__What you will do__:
Within the listing below, please show every line carrying the string "orbit".

__Record set__:
○ ○ ○ ○
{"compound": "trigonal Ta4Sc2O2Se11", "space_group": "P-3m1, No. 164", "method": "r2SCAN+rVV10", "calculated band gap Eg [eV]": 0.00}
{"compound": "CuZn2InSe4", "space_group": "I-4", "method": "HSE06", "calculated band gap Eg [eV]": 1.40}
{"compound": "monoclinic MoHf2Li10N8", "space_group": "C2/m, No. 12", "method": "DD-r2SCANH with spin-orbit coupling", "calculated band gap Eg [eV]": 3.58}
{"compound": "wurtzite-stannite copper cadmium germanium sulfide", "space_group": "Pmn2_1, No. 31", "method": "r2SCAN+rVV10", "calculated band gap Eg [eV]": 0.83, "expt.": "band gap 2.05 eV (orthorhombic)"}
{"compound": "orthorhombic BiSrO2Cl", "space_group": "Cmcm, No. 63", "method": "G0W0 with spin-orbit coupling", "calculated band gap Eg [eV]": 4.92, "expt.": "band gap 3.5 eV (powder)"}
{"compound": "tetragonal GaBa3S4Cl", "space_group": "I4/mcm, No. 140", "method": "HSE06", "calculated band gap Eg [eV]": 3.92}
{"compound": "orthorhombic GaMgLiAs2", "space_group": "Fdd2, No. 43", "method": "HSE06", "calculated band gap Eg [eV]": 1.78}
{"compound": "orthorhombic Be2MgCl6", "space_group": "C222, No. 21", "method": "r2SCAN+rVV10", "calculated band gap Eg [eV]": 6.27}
○ ○ ○ ○
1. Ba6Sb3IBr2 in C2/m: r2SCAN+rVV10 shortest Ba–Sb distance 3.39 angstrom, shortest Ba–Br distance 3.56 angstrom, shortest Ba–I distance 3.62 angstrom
○ ○ ○ ○
__Response box__:
{"compound": "monoclinic MoHf2Li10N8", "space_group": "C2/m, No. 12", "method": "DD-r2SCANH with spin-orbit coupling", "calculated band gap Eg [eV]": 3.58}
{"compound": "orthorhombic BiSrO2Cl", "space_group": "Cmcm, No. 63", "method": "G0W0 with spin-orbit coupling", "calculated band gap Eg [eV]": 4.92, "expt.": "band gap 3.5 eV (powder)"}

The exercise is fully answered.